The Great ‘Castle Rock’ Rewatch (Part 5) 

“The Queen” is a brilliant, beautiful, and heartbreaking episode that invites viewers into Ruth Deaver’s (Sissy Spacek) perspective, experiences, and larger story. The fragmented nature of the story and its non-linear presentation echo Ruth’s dementia, visually and narratively privileging her complicated subjective experience of the world around her. 

While we have seen Henry (Andre Holland) trying to understand who his mother has become and who he himself was as a boy, with “The Queen” we get an intimate glimpse of the things that Henry didn’t know about or doesn’t remember, including his father’s (Adam Rothenberg) controlling nature and mental instability. While these memories pull Ruth out of the present, her chess pieces guide her home, anchoring her in the here and now. Whether she’s taking a bath while talking to young Henry, in the woods with her family, or sitting in her husband’s church listening to a sermon, when she sees one of those chess pieces, she can mentally grab onto it and return to the present moment. Her relationship with her husband and her memories of Henry’s childhood are ones of fear, confusion, and stress, as she tried to figure out the best way to care for family and protect Henry in the face of her husband’s growing instability. But there’s also joy in those past memories, in conversations with Henry and her relationship with Alan (Scott Glenn), as well as strength, when she stands up to her husband and in doing so, remembers where she put the bullets for the gun. She sees things differently than anyone else, but that doesn’t mean that what she sees doesn’t matter or isn’t true. 

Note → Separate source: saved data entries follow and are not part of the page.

{"compound": "CsK3MgNiF10", "space_group": "#2", "method": "ML-HSE", "estimated band gap [eV]": 3.56}
{"compound": "Ti5NbPt2", "space_group": "#173", "method": "ML-HSE", "estimated band gap [eV]": 0.00}
{"compound": "Eu6VGe3RhW3O28", "space_group": "Ima2", "method": "ML-HSE", "estimated band gap [eV]": 1.66}
{"compound": "SrVTeXe3", "space_group": "I41md", "method": "ML-HSE", "estimated band gap [eV]": 2.59}
{"compound": "HfTi2TaN4", "space_group": "I4/mmm", "method": "ML-HSE", "estimated band gap [eV]": 0.00}
{"compound": "Cs2PdSeO", "space_group": "Imm2", "method": "ML-HSE", "estimated band gap [eV]": 2.24}
{"compound": "CuP2O6", "space_group": "#65", "method": "ML-HSE", "estimated band gap [eV]": 4.13}
{"compound": "Sc3W2MnO12", "space_group": "#3", "method": "ML-HSE", "estimated band gap [eV]": 2.57}
{"compound": "InAsSe", "space_group": "#62", "method": "ML-G0W0 with spin-orbit coupling", "estimated band gap [eV]": 1.36}
{"compound": "Cs4BeN2", "space_group": "#166", "method": "ML-HSE", "estimated band gap [eV]": 1.35}
{"compound": "Ag16Mg7TeO32", "space_group": "I-4", "method": "ML-HSE", "estimated band gap [eV]": 0.50}
{"compound": "Rb2CeBr8", "space_group": "#12", "method": "ML-HSE", "estimated band gap [eV]": 2.26}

Ruth’s subjective experience of time also protects her in a way: she is devastated when she shoots Alan, mistaking him for her dead husband. But after she goes inside and gets cleaned up, her mind takes her back to the moment Alan returned to Castle Rock and turned up on her doorstep, as they were joyfully reunited and she asked him not to leave. She glimpses a chess piece, one that would return her to the present day, and she actively chooses to stay in this memory, in this happy moment with Alan. Her choice to stay in this when (at least temporarily) doesn’t undo his death, but in her mind and in her heart, he’s alive again. This moment also points to the temporal slipperiness of Castle Rock: Alan has turned up to check on her because someone reported hearing gunshots and with the gun and bullets packed away, the only gunshots at the Deaver house are presumably those that killed Alan, which now overlap and echo into that past moment of happiness and return, a dark combination of possibility and foreshadowing. 

Finally, the replaying of moments from earlier in the series remind viewers that the story we have seen (and the story we may think we know) is not the whole story, a reality that has a ripple effect throughout the series and implications for Henry, the Kid (Bill Skargård), and others.